Former Rep. Craig Frank has shown time and time again that he would love to get back into the Legislature. But when it comes to meeting residency requirements, he might have the worst timing of any politician in recent memory.

Frank was about as gung-ho a right-wing tea party lawmaker as anyone in Utah's Capitol Hill. He often boasted of his libertarianism and anti-big-government passion on Facebook.

He was a tireless champion of education reforms that favored public charter schools while his wife, Kim, was a lobbyist for the Utah Association of Public Charter Schools.

When Frank was a member of the Patrick Henry Caucus, he proffered the idea that the group could make some money by selling Patrick Henry tokens, trinkets and charter memberships.

Then came the first of several gaffes involving Frank's residency that disqualified him as a legislator.

Frank represented District 57, which covered his hometown of Pleasant Grove. But when he moved to his new home in nearby Cedar Hills in 2010, he unwittingly moved out of the district.

That error was discovered months later and, alas, Frank had to resign his House seat. He was replaced in a special election by well-known conservative blogger Holly Richardson.

Then, after a short House stint, Richardson resigned the seat to work on the failed U.S. Senate campaign of Dan Liljenquist, who left his state Senate seat to challenge longtime Sen. Orrin Hatch for the Republican nomination.

This is where the residency thing got really confusing for Frank.
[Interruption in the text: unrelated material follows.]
DFT results

According to ωB97M-V/SMD//B3LYP-D4, the aqueous cleavage of the Si-Ge bond of SiH2(OH)-Ge(GeH3)3 (a cluster model of SiGe) by F⁻ (3 further explicit waters, etchant at 1 mol/L, associative path) (remark: this method missed its lab check; ωB97M-V's barriers for Ge and SiGe are far above those from measured etch rates) has a gas-phase electronic part of the Gibbs energy barrier at 25 °C of -110.0 kJ/mol, a continuum solvation part of the Gibbs energy barrier at 25 °C of 87.8 kJ/mol, a zero-point part of the Gibbs energy barrier at 25 °C of 12.0 kJ/mol, a thermal enthalpy part of the Gibbs energy barrier at 25 °C of -2.8 kJ/mol and an entropic (-TΔS) part of the Gibbs energy barrier at 25 °C of 60.7 kJ/mol. At the ωB97M-V/SMD//B3LYP-D4 level, the aqueous cleavage of the Ge-N bond of Ge(OH)3-NH2 (a cluster model of the oxidised surface of a nitride of Ge) by F⁻ (3 further explicit waters, etchant at 1 mol/L, associative path) (remark: this method missed its lab check) shows a gas-phase electronic part of the Gibbs energy barrier at 25 °C of -108.0 kJ/mol, a continuum solvation part of the Gibbs energy barrier at 25 °C of 73.6 kJ/mol, a zero-point part of the Gibbs energy barrier at 25 °C of 9.6 kJ/mol, a thermal enthalpy part of the Gibbs energy barrier at 25 °C of -8.1 kJ/mol and an entropic (-TΔS) part of the Gibbs energy barrier at 25 °C of 71.2 kJ/mol. At the ωB97M-V/SMD//B3LYP-D4 level, the aqueous cleavage of the Si-N bond of Si(NH2)2(OH)-NHSiH3 (a cluster model of silicon nitride) by H2O2 (keeping its O-O bond) (3 extra explicit H2O, [etchant] = 1 M, associative pathway) (remark: this method missed its lab check; ωB97M-V's Si-N barriers are far below those from measured etch rates) shows a gas-phase electronic part of the Gibbs energy barrier at 25 °C of -38.7 kJ/mol, a continuum solvation part of the Gibbs energy barrier at 25 °C of 43.4 kJ/mol, a zero-point part of the Gibbs energy barrier at 25 °C of 7.7 kJ/mol, a thermal enthalpy part of the Gibbs energy barrier at 25 °C of -0.9 kJ/mol and an entropic (-TΔS) part of the Gibbs energy barrier at 25 °C of 52.0 kJ/mol. At the ωB97M-V/SMD//B3LYP-D4 level, Si–H bond cleavage in the silicon cluster model Si(SiH₃)(OH)₂-H by HF₂⁻ in aqueous solution (3 extra explicit H2O, [etchant] = 1 M, associative pathway) (remark: this method missed its lab check) shows a gas-phase electronic part of the Gibbs energy barrier at 25 °C of -76.9 kJ/mol, a continuum solvation part of the Gibbs energy barrier at 25 °C of 63.8 kJ/mol, a zero-point part of the Gibbs energy barrier at 25 °C of 9.7 kJ/mol, a thermal enthalpy part of the Gibbs energy barrier at 25 °C of -1.8 kJ/mol and an entropic (-TΔS) part of the Gibbs energy barrier at 25 °C of 54.4 kJ/mol.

When Richardson resigned, Frank ran to replace her in another special election. He was able to do so because after he had earlier resigned, the Legislature put his Cedar Hills home back in the district.

Frank was elected to the seat by the delegates and served in the 2012 Legislature. But he would have to defend his seat in the general election later that year. Because of redistricting in 2011, the Cedar Hills home would again be outside the district for the general election of 2012.

So Frank moved back to Pleasant Grove, which was retained in that district even after redistricting, but it turned out he would not have lived in the house long enough to meet the residency requirements by the time he would have to file for the seat.

He met that dilemma by retaining his residency in Cedar Hills, serving that one session in the House while he still qualified, and then running against his mentor, Sen. John Valentine, R-Orem, whose Senate district covered Pleasant Grove and Cedar Hills.

Valentine defeated Frank at the GOP convention, and Frank has been on the outside ever since, dabbling in lobbying and charter school advocacy.

This brings us to the latest chapter in bad timing.

Frank and his wife recently closed on a condominium in Provo, which is in Sen. Curt Bramble's district.

The couple closed on that condo just days before Valentine announced he was leaving the Senate to head the Utah Tax Commission. Now there is an opening for that Senate seat — but Frank doesn't live there anymore.